SM: Thomas Hardy, Virginia Woolf, Iris Murdoch, E.M. Forester are some favorites, and, with reservations, Hemingway and D.H. Lawrence. In their different ways, they all evoke the natural world, sensuous, romantic or dangerous. I love Chekhov’s stories, too, and Elizabeth Bowen’s strange short work. As for garden writing, to me the best of the genre is beautiful, inspiring and maybe a bit political. David Mas Masumoto’s farming memoir Epitaph for a Peach, and Second Nature by Michael Pollan (before he became a foodie), both come to mind. Mirabel Osler’s A Gentle Plea for Chaos is lovely, too.

FF: List three books you’ve read more than three times.

SM: More than three times? Those would be children’s books: The Secret Garden, Charlotte’s Web, all the “Little House” books. My favorites almost qualify as garden writing. My mom was a children’s librarian and I often spent my Saturdays at the Oakland public library. The library was a retreat for me–like a garden, only filled with books instead of plants.

FF: Where is your favorite place and time to write, and why?

SM: Usually I get writing business over with in morning, then in the afternoon I do creative work on a laptop in the kitchen or in my son’s old bedroom, depending on the sun and the light. Both rooms look out on the back garden, so I can gaze out from time to time. I can’t actually write in the garden. Too distracting.

FF: What’s your next writing project and your next gardening project?

SM: I’m expanding “Calle Del Veneno” into a novel about a brash real estate developer who sweeps into town to develop the land around Gloria’s farm and who clashes with the locals, including Gloria, the fieldworkers, and her own illegitimate son who lives on a commune forgotten by time. In the garden, I’m considering ripping out the cracked driveway to add more vegetable beds on the sunny side of the house. The rest of the garden has grown up so much that I’m mostly editing now, making choices about what can stay. The lawn keeps shrinking. The climbing roses are so happy, I probably should rebuild the old pergola under them.

FF: What are your dream projects in both areas?

SM: I’ve always fantasized about having a bigger garden in Italy or France, maybe, with grape vines, old stone, chickens and ducks.

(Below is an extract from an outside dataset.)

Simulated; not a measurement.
{"series": "The Hf–Rh system: Hall coefficients", "what_changes": "the structure, and the share of Rh where the formulas differ", "about": "These values are gathered from the members' own records, and the series may have further members that aren't given here. A pair of members is compared in the methods that have both. The methods disagree on it if two put it in opposite orders, each by more than any stated margin, and it's otherwise too close to tell if one is within that margin. Signs are counted likewise. A percentage is null where the mean size is within the margin. Agreement between methods doesn't show that they're right.", "quantities": [{"quantity": "the mean weak-field Hall coefficient at 295 K, for equal mean free paths, in 1e-10 m³/C", "methods_and_checks": ["Plane-wave PAW DFT, on perfect crystals at zero pressure, some of which may really be disordered, or stable only at another pressure or temperature. The main method is r²SCAN. Every method takes the main one's 0 K lattice. The transport is semiclassical, and the scattering isn't calculated: all states are assumed to have equal paths. The mean is a third of the Hall tensor's trace, and is negative for electrons. Our Hall coefficients missed their lab check, which was fixed beforehand for equal paths. In 15 nonmagnetic compounds at room temperature, two of them silicides and none an aluminide, the main method's differed from the measured ones by a median 61%, with one sign wrong, and 5 of 14 elements' signs were wrong too. For equal times the compounds' differed by 56%, with no sign wrong. With the phonons' own scattering they differed by 39%, with no sign wrong, in the 14 that gave a value. Most of the measurements are of films or were read off figures, and three doubtful ones were left out. Other studies of three of our worst misses, which we looked for only afterwards, differ from those used by up to tenfold and lie nearer to ours, so these figures may overstate our errors up to twofold."], "members": [{"member": "Hf2Rh (Fd-3m)", "note": "In HSE06 the program warned of a possible lower state, with a gap or unpaired spins, though true metals can get that warning too. None was searched for. The mean Hall coefficient's sign depends on the scattering: r²SCAN's for equal paths is the opposite of that for equal times, and so may be wrong. At 0 K, finer settings move r²SCAN's Hall tensor for equal paths by over 5% of its largest component. In r²SCAN its bands' parts of the mean Hall coefficient for equal paths nearly cancel, so unequal scattering could change even its sign.", "r²SCAN": -0.731, "PBEsol": -0.109, "LAK": 0.226, "HSE06": -0.329, "r²SCAN with spin–orbit coupling": 1.32}, {"member": "HfRh (Pm-3m)", "note": "In HSE06 the program warned of a possible lower state, with a gap or unpaired spins, though true metals can get that warning too. None was searched for. Its lattice has imaginary harmonic phonons at 295 K in r²SCAN, PBEsol and RPBE, of up to 3.8i meV. Whether the real crystal keeps this structure wasn't calculated. In r²SCAN, PBEsol and RPBE the program warned that its phonons hadn't converged with their meshes.", "r²SCAN": -0.818, "PBEsol": -0.903, "LAK": -0.725, "HSE06": -0.772, "r²SCAN with spin–orbit coupling": -0.751}, {"member": "HfRh3 (Pm-3m)", "r²SCAN": 1.37, "PBEsol": 1.36, "LAK": 1.33, "HSE06": 1.62, "r²SCAN with spin–orbit coupling": 1.41}], "agreement": {"margin": 0.05, "all methods": {"on_each_member's_sign": {"agree": 2, "disagree": 1}, "on_each_pair's_order": {"agree": 3, "disagree": 0}}, "PBEsol against r²SCAN": {"on_each_member's_sign": {"agree": 3, "disagree": 0}, "on_each_pair's_order": {"agree": 3, "disagree": 0}, "mean_difference": 0.176, "mean_absolute_difference_as_percent_of_the_mean_size": 24.6, "mean_absolute_difference_in_changes_between_members_as_percent_of_their_mean_size": 32.3}, "LAK against r²SCAN": {"on_each_member's_sign": {"agree": 2, "disagree": 1}, "on_each_pair's_order": {"agree": 3, "disagree": 0}, "mean_difference": 0.337, "mean_absolute_difference_as_percent_of_the_mean_size": 37.3, "mean_absolute_difference_in_changes_between_members_as_percent_of_their_mean_size": 45.6}, "HSE06 against r²SCAN": {"on_each_member's_sign": {"agree": 3, "disagree": 0}, "on_each_pair's_order": {"agree": 3, "disagree": 0}, "mean_difference": 0.233, "mean_absolute_difference_as_percent_of_the_mean_size": 23.9, "mean_absolute_difference_in_changes_between_members_as_percent_of_their_mean_size": 16.3}, "r²SCAN with spin–orbit coupling against r²SCAN": {"on_each_member's_sign": {"agree": 2, "disagree": 1}, "on_each_pair's_order": {"agree": 3, "disagree": 0}, "mean_difference": 0.719, "mean_absolute_difference_as_percent_of_the_mean_size": 73.9, "mean_absolute_difference_in_changes_between_members_as_percent_of_their_mean_size": 91.9}}}, {"quantity": "the mean weak-field Hall coefficient at 295 K, for equal relaxation times, in 1e-10 m³/C", "methods_and_checks": ["Plane-wave PAW DFT, on perfect crystals at zero pressure, some of which may really be disordered, or stable only at another pressure or temperature. The main method is r²SCAN. Every method takes the main one's 0 K lattice. The transport is semiclassical, and the scattering isn't calculated: all states are assumed to have equal times. The mean is a third of the Hall tensor's trace, and is negative for electrons. Our Hall coefficients missed their lab check, which was fixed beforehand for equal paths. In 15 nonmagnetic compounds at room temperature, two of them silicides and none an aluminide, the main method's differed from the measured ones by a median 61%, with one sign wrong, and 5 of 14 elements' signs were wrong too. For equal times the compounds' differed by 56%, with no sign wrong. With the phonons' own scattering they differed by 39%, with no sign wrong, in the 14 that gave a value. Most of the measurements are of films or were read off figures, and three doubtful ones were left out. Other studies of three of our worst misses, which we looked for only afterwards, differ from those used by up to tenfold and lie nearer to ours, so these figures may overstate our errors up to twofold."], "members": [{"member": "Hf2Rh (Fd-3m)", "note": "In HSE06 the program warned of a possible lower state, with a gap or unpaired spins, though true metals can get that warning too. None was searched for. The mean Hall coefficient's sign depends on the scattering: r²SCAN's for equal paths is the opposite of that for equal times, and so may be wrong. At 0 K, finer settings move r²SCAN's Hall tensor for equal paths by over 5% of its largest component. In r²SCAN its bands' parts of the mean Hall coefficient for equal paths nearly cancel, so unequal scattering could change even its sign.", "r²SCAN": 0.599, "PBEsol": 0.721, "LAK": 1.76, "HSE06": 1.07, "r²SCAN with spin–orbit coupling": 3.66}, {"member": "HfRh (Pm-3m)", "note": "In HSE06 the program warned of a possible lower state, with a gap or unpaired spins, though true metals can get that warning too. None was searched for. Its lattice has imaginary harmonic phonons at 295 K in r²SCAN, PBEsol and RPBE, of up to 3.8i meV. Whether the real crystal keeps this structure wasn't calculated. In r²SCAN, PBEsol and RPBE the program warned that its phonons hadn't converged with their meshes.", "r²SCAN": -0.654, "PBEsol": -0.809, "LAK": -0.451, "HSE06": -0.466, "r²SCAN with spin–orbit coupling": -0.522}, {"member": "HfRh3 (Pm-3m)", "r²SCAN": 1.93, "PBEsol": 1.96, "LAK": 1.95, "HSE06": 2.14, "r²SCAN with spin–orbit coupling": 1.95}], "agreement": {"margin": 0.05, "all methods": {"on_each_member's_sign": {"agree": 3, "disagree": 0}, "on_each_pair's_order": {"agree": 2, "disagree": 1}}, "PBEsol against r²SCAN": {"on_each_member's_sign": {"agree": 3, "disagree": 0}, "on_each_pair's_order": {"agree": 3, "disagree": 0}, "mean_difference": -0.001, "mean_absolute_difference_as_percent_of_the_mean_size": 9.6, "mean_absolute_difference_in_changes_between_members_as_percent_of_their_mean_size": 10.7}, "LAK against r²SCAN": {"on_each_member's_sign": {"agree": 3, "disagree": 0}, "on_each_pair's_order": {"agree": 3, "disagree": 0}, "mean_difference": 0.461, "mean_absolute_difference_as_percent_of_the_mean_size": 43.5, "mean_absolute_difference_in_changes_between_members_as_percent_of_their_mean_size": 44.2}, "HSE06 against r²SCAN": {"on_each_member's_sign": {"agree": 3, "disagree": 0}, "on_each_pair's_order": {"agree": 3, "disagree": 0}, "mean_difference": 0.29, "mean_absolute_difference_as_percent_of_the_mean_size": 27.3, "mean_absolute_difference_in_changes_between_members_as_percent_of_their_mean_size": 11.0}, "r²SCAN with spin–orbit coupling against r²SCAN": {"on_each_member's_sign": {"agree": 3, "disagree": 0}, "on_each_pair's_order": {"agree": 2, "disagree": 1}, "mean_difference": 1.07, "mean_absolute_difference_as_percent_of_the_mean_size": 100.9, "mean_absolute_difference_in_changes_between_members_as_percent_of_their_mean_size": 117.7}}}, {"quantity": "the transverse magnetoresistance at 295 K, in 10 T and for a path of 10 nm, in %", "methods_and_checks": ["Plane-wave PAW DFT, on perfect crystals at zero pressure, some of which may really be disordered, or stable only at another pressure or temperature. The main method is r²SCAN. Every method takes the main one's 0 K lattice. The transport is semiclassical, and the scattering isn't calculated: all states are assumed to have equal paths. It's a mean over three axes at right angles, and has no lab check."], "members": [{"member": "Hf2Rh (Fd-3m)", "note": "In HSE06 the program warned of a possible lower state, with a gap or unpaired spins, though true metals can get that warning too. None was searched for.", "r²SCAN": 2.8, "PBEsol": 3.0, "LAK": 2.5, "HSE06": 2.4, "r²SCAN with spin–orbit coupling": 2.2}, {"member": "HfRh (Pm-3m)", "note": "In HSE06 the program warned of a possible lower state, with a gap or unpaired spins, though true metals can get that warning too. None was searched for. Its lattice has imaginary harmonic phonons at 295 K in r²SCAN, PBEsol and RPBE, of up to 3.8i meV. Whether the real crystal keeps this structure wasn't calculated. In r²SCAN, PBEsol and RPBE the program warned that its phonons hadn't converged with their meshes.", "r²SCAN": 0.72, "PBEsol": 0.74, "LAK": 0.73, "HSE06": 0.75, "r²SCAN with spin–orbit coupling": 0.59}, {"member": "HfRh3 (Pm-3m)", "r²SCAN": 0.35, "PBEsol": 0.53, "LAK": 0.3, "HSE06": 0.31, "r²SCAN with spin–orbit coupling": 0.3}], "agreement": {"margin": 0.01, "all methods": {"on_each_member's_sign": {"agree": 3, "disagree": 0}, "on_each_pair's_order": {"agree": 3, "disagree": 0}}, "PBEsol against r²SCAN": {"on_each_member's_sign": {"agree": 3, "disagree": 0}, "on_each_pair's_order": {"agree": 3, "disagree": 0}, "mean_difference": 0.133, "mean_absolute_difference_as_percent_of_the_mean_size": 10.3, "mean_absolute_difference_in_changes_between_members_as_percent_of_their_mean_size": 7.3}, "LAK against r²SCAN": {"on_each_member's_sign": {"agree": 3, "disagree": 0}, "on_each_pair's_order": {"agree": 3, "disagree": 0}, "mean_difference": -0.113, "mean_absolute_difference_as_percent_of_the_mean_size": 9.3, "mean_absolute_difference_in_changes_between_members_as_percent_of_their_mean_size": 12.7}, "HSE06 against r²SCAN": {"on_each_member's_sign": {"agree": 3, "disagree": 0}, "on_each_pair's_order": {"agree": 3, "disagree": 0}, "mean_difference": -0.137, "mean_absolute_difference_as_percent_of_the_mean_size": 12.1, "mean_absolute_difference_in_changes_between_members_as_percent_of_their_mean_size": 17.6}, "r²SCAN with spin–orbit coupling against r²SCAN": {"on_each_member's_sign": {"agree": 3, "disagree": 0}, "on_each_pair's_order": {"agree": 3, "disagree": 0}, "mean_difference": -0.26, "mean_absolute_difference_as_percent_of_the_mean_size": 20.2, "mean_absolute_difference_in_changes_between_members_as_percent_of_their_mean_size": 22.4}}}]}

Lately, I’ve been joking about a condo with plants in containers–and no weeds! I know I’d miss a real garden, though.  Probably I’ll stay right where I am and continue to fiddle with what I have. It’s gratifying to look at my mature fig tree and remember planting it out of a one gallon pot twenty years ago. Time seems to move slowly in a garden, but still it moves…  There’s another book I’m itching to write, this one set in Silicon Valley, about a magic house, and the natural world at odds with the tech world. It would be a departure for me, although plants would be involved. Maybe talking plants.

FF: What a fun idea; I love it. Thank you so much, Simone!